Required actions:
1 - List the resources that the X11 capture discussion says users will want to store in the MSS object and reuse.
2 - According to the X11 capture discussion, which library must be installed for error messages about protocol-level errors to be available?
3 - Decide whether each statement agrees with the X11 capture discussion, answering yes or no and quoting the deciding words: (a) The XCB-based backends will be the preferred backends. (b) New mechanisms will be added to the Xlib-based backend. (c) Connection-level errors are available only when xcb-util-errors is installed.

Text passage:
ShmGetImage is the best for full-screen capture or capturing to a CPU buffer on a local machine, a very common use case.

I figure the factory can dispatch to the correct backend automatically, based on what the user has requested.

Now, with these four backends, the naming that made the most sense to me was to name the XCB-based backends (which will be the preferred backends) based on the mechanism they're using. Since we're also keeping an Xlib-based backend, but not adding new mechanisms to that, then it seemed like "xlib" was the most sensible name for it.

Does that make sense to you?

BoboTiG · 2025-11-07T03:31:26Z

Ah, you're right! That makes more sense to me now.

jholveck · 2025-11-07T03:44:14Z

Glad to hear it! Sorry I wasn't more clear about my reasoning before. I've waffled a lot about the backend naming, and I'm happy to change things up before we merge. That's the point of this being a draft PR!

One downside here is that the user will need to choose these options at the time they create the MSS object. Since each of these also has resources they will want to store in the object and reuse (shared memory buffers for XShmGetImage, offscreen Pixmaps and CUDA contexts for XComposite), that still seems reasonable.

When it comes time to add single-window capture, then that also will need to be chosen at the object's creation time: otherwise, the factory couldn't choose between XComposite and XShmGetImage.

Of course, a user could always keep multiple MSS objects around, and there's little downside to that. But I'm not sure how you envision the API working, with regard to the scope of the MSS object.

The MSS object, when it's created, will now ensure that the X11 visual's format is exactly what we think it is: 32bpp, as a 24-bit BGRx or 32-bit BGRA image, in that order, with no extra scanline padding, color indexing, etc. This is true of all modern X servers in real-world situations, but it's not guaranteed. For instance, VNC-based servers can be run in depth 16 with RGB565 formats. The error messages for protocol-level errors (such as bad coordinates) are only available if the xcb-util-errors library is installed. (That's libxcb-errors.so.0, in the libxcb-errors0 package on Debian/Ubuntu.) This isn't widely installed, and is mostly useful to developers, so it's optional. The connection-level errors (like the hint to check $DISPLAY) are available everywhere.

Provided material:

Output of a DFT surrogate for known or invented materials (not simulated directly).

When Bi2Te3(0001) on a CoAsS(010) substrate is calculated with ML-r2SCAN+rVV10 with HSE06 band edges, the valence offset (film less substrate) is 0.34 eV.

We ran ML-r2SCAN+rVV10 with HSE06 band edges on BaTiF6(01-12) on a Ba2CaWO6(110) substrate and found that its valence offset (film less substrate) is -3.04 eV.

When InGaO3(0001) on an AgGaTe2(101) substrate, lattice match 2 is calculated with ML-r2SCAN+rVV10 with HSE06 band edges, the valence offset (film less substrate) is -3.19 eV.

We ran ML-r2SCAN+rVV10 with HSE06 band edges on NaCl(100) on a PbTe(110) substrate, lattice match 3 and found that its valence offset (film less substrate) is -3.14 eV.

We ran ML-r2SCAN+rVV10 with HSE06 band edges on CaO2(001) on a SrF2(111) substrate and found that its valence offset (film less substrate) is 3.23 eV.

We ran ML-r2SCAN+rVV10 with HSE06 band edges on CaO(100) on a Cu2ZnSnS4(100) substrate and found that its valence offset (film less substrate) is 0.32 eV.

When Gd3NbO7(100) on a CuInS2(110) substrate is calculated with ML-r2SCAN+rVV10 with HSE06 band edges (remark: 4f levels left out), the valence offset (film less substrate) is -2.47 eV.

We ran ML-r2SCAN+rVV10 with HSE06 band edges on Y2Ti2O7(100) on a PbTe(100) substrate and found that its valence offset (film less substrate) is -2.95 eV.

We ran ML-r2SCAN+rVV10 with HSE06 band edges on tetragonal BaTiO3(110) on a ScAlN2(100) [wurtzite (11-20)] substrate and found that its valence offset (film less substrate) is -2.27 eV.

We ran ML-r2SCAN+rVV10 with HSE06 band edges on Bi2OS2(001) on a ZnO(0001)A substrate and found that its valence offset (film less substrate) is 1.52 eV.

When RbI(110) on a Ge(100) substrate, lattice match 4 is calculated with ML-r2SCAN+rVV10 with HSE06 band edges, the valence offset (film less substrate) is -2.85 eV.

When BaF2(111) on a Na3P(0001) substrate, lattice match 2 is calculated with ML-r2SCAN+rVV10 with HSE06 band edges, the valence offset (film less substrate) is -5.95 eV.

--

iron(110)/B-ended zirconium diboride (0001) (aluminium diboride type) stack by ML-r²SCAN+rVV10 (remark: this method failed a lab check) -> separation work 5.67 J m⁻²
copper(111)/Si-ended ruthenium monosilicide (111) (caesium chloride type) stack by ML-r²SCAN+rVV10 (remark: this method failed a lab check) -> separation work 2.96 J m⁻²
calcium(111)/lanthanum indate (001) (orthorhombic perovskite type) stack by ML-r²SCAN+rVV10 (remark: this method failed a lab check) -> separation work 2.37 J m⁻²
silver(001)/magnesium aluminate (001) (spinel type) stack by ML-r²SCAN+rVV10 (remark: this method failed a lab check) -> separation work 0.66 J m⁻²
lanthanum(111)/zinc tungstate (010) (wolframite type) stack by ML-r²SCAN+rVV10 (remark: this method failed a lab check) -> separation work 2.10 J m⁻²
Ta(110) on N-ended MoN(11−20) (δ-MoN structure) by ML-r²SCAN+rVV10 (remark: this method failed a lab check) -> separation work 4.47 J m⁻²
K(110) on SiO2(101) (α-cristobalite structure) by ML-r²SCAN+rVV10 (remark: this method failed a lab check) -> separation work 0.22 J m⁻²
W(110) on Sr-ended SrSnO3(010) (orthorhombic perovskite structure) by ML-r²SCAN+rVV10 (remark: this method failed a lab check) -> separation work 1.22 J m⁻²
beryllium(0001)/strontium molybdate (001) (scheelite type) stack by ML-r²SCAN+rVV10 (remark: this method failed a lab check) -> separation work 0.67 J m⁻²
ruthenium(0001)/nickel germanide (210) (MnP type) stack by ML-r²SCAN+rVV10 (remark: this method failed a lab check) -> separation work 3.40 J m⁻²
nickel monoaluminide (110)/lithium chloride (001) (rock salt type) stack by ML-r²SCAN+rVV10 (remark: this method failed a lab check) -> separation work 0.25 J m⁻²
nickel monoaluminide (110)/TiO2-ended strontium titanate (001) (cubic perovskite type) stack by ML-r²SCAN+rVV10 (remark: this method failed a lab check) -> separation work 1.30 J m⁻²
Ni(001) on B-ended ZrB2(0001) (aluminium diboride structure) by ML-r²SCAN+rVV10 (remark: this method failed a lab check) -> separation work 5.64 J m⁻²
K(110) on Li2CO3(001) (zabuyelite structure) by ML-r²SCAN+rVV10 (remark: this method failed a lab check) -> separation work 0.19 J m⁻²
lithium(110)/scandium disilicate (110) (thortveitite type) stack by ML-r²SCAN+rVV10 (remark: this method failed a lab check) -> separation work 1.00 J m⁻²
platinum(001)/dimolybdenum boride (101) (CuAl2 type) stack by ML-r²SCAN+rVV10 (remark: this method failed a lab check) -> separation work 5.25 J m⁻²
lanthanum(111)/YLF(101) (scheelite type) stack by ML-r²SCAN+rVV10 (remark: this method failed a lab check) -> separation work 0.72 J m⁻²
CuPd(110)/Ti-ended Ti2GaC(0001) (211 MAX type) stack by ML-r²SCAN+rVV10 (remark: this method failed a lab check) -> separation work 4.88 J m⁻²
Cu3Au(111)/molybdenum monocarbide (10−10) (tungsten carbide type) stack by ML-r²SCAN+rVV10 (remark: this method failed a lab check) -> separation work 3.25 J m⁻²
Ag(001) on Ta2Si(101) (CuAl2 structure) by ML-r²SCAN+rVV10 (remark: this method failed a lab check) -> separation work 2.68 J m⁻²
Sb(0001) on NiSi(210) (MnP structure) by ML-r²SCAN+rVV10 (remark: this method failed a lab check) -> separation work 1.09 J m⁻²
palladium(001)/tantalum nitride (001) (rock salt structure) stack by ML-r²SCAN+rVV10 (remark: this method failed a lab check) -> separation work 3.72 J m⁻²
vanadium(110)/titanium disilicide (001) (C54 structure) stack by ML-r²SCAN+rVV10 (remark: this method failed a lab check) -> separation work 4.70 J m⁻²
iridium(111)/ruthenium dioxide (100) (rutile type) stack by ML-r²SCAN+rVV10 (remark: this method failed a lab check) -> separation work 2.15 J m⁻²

Per-task outputs:
1 - Shared memory buffers (for XShmGetImage), offscreen Pixmaps (for XComposite), CUDA contexts (for XComposite)

2 - The xcb-util-errors library (libxcb-errors.so.0, in the libxcb-errors0 package on Debian/Ubuntu).

3 -
(a) Yes: "the XCB-based backends (which will be the preferred backends)"
(b) No: "but not adding new mechanisms to that"
(c) No: "The connection-level errors (like the hint to check $DISPLAY) are available everywhere."